#### Task prompt:
Among the entries below, count the lines where the string "method" occurs, and give only the number.
+++++
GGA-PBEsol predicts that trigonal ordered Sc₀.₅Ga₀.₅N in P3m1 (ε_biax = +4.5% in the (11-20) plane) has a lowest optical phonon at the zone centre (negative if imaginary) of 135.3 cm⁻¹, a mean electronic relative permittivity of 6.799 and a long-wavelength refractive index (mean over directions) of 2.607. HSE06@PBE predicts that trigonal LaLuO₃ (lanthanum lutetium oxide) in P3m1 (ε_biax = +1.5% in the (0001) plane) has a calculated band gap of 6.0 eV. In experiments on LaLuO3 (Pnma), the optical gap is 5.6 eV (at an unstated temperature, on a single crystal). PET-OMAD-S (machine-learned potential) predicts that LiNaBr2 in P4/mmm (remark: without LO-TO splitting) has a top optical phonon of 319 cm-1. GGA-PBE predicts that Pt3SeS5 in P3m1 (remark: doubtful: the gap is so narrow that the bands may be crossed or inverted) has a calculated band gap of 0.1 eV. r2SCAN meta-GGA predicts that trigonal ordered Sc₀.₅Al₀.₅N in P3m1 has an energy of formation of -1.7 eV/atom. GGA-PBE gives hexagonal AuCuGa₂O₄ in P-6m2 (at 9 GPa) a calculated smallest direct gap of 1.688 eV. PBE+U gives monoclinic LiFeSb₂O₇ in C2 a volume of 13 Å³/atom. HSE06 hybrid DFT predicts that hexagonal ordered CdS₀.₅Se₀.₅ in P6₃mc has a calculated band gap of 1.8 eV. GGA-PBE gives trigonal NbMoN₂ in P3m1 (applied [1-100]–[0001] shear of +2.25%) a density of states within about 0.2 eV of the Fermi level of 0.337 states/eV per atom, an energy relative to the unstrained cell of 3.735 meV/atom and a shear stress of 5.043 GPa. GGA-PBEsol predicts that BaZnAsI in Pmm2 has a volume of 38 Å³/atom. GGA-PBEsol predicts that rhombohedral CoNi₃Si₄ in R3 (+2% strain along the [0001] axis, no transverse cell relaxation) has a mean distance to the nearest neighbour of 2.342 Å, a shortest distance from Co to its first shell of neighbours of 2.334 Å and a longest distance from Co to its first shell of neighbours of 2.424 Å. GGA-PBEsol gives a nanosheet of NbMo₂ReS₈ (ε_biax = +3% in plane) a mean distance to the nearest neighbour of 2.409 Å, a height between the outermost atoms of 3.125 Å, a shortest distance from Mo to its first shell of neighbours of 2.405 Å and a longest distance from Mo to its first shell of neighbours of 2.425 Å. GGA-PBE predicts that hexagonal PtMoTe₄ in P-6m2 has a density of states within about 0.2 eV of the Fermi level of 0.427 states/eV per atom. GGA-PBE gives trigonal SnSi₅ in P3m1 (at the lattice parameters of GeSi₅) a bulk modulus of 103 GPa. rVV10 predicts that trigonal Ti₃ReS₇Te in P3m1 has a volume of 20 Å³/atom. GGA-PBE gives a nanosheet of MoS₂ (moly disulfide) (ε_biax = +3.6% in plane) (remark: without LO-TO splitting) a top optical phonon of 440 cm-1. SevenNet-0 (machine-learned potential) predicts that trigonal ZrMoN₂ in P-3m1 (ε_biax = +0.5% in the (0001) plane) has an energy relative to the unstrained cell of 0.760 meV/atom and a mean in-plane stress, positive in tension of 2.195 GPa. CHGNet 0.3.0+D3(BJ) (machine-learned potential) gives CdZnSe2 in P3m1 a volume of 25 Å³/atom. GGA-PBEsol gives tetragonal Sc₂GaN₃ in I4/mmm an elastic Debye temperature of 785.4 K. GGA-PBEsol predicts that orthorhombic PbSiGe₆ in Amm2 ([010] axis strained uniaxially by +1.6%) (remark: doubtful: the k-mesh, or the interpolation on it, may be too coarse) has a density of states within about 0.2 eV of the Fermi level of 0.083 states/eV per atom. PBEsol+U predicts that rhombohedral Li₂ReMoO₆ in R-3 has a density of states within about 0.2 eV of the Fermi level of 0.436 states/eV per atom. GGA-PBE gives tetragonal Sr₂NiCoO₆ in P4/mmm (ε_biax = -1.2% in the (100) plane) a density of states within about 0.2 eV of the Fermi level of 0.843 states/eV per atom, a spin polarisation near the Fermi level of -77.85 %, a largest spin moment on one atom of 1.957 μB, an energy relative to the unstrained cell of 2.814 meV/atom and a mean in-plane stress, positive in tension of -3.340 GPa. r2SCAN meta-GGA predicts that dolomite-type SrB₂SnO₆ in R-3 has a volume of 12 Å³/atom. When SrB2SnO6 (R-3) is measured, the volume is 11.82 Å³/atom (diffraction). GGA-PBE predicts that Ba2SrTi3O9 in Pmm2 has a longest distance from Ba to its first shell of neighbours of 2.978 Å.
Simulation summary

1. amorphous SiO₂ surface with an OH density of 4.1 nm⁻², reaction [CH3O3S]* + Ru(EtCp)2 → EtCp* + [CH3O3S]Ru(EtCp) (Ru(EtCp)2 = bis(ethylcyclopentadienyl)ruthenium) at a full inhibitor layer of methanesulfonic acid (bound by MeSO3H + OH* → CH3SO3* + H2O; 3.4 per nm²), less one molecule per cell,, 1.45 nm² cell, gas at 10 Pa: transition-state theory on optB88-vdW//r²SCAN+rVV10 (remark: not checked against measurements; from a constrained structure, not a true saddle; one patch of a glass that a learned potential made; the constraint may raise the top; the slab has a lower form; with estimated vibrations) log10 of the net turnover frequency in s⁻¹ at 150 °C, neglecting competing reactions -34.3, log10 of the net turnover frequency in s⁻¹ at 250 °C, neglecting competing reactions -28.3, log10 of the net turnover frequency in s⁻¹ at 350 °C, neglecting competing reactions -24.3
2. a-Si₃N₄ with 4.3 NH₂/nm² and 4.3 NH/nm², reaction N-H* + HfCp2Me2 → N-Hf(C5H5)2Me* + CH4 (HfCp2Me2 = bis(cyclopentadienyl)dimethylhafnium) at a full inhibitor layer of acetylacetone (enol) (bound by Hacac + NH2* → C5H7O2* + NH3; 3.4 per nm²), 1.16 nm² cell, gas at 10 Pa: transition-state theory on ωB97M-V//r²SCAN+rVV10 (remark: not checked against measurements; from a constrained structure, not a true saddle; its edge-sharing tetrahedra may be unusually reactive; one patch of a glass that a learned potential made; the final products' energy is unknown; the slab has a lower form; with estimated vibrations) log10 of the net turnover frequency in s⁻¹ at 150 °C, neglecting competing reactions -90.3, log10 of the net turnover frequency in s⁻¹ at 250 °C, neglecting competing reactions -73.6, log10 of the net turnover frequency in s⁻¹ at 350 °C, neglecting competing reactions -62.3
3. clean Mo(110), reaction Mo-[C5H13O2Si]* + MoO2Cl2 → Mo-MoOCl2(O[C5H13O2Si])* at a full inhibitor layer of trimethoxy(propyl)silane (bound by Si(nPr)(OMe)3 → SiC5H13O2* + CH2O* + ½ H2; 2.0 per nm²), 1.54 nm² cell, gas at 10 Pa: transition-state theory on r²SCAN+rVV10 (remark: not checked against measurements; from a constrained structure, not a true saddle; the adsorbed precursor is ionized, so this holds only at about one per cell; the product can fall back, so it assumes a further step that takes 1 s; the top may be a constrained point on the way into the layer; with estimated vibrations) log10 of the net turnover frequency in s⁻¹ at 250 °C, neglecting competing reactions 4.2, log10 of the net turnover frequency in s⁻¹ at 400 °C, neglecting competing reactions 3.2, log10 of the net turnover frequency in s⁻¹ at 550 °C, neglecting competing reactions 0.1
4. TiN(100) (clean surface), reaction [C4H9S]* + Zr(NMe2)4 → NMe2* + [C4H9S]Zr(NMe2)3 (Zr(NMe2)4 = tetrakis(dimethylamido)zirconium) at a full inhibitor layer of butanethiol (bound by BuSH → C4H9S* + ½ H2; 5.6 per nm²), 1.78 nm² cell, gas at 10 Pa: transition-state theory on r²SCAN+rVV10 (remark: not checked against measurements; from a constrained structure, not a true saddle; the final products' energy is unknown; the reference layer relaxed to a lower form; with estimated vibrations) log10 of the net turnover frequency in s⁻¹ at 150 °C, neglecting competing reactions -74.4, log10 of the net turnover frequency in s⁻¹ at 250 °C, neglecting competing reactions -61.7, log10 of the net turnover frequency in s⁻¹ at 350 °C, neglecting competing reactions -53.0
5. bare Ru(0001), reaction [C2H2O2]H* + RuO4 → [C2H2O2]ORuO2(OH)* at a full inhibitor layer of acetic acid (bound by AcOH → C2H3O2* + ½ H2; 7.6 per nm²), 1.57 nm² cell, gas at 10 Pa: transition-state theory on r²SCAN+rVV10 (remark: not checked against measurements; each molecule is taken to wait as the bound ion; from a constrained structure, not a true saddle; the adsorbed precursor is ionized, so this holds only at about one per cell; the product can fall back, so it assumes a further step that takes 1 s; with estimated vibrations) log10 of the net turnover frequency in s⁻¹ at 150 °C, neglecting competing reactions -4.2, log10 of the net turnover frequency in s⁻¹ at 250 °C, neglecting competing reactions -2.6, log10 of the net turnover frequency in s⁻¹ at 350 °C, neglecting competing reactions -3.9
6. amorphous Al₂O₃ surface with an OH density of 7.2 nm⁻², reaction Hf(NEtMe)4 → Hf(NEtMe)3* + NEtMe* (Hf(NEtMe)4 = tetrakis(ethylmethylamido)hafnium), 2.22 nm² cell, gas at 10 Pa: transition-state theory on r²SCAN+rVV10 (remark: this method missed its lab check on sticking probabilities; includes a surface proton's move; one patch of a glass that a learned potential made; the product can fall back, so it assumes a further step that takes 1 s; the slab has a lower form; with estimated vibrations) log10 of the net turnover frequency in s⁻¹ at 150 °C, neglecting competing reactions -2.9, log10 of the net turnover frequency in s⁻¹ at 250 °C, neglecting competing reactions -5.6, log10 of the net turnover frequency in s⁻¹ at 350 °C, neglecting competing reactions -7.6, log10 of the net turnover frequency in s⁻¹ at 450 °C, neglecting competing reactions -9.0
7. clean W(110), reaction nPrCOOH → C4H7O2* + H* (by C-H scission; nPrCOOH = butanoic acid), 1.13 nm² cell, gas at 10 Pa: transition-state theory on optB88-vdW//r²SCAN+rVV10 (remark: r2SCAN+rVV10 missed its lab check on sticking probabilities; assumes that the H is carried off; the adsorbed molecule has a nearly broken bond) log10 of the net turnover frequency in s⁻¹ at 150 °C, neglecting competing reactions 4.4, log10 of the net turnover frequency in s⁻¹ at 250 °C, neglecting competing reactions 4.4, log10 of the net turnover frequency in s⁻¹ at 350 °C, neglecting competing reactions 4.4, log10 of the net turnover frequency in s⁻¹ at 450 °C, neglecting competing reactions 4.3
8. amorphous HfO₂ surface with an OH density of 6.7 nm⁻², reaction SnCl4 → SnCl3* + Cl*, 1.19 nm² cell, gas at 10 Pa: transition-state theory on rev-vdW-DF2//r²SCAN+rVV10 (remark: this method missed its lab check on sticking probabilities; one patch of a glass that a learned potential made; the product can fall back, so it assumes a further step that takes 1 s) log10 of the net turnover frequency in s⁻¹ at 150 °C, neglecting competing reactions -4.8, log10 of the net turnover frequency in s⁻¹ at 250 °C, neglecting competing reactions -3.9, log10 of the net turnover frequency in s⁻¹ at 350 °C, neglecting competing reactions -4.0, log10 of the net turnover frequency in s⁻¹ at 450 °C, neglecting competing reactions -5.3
+++++
#### Finished task:
2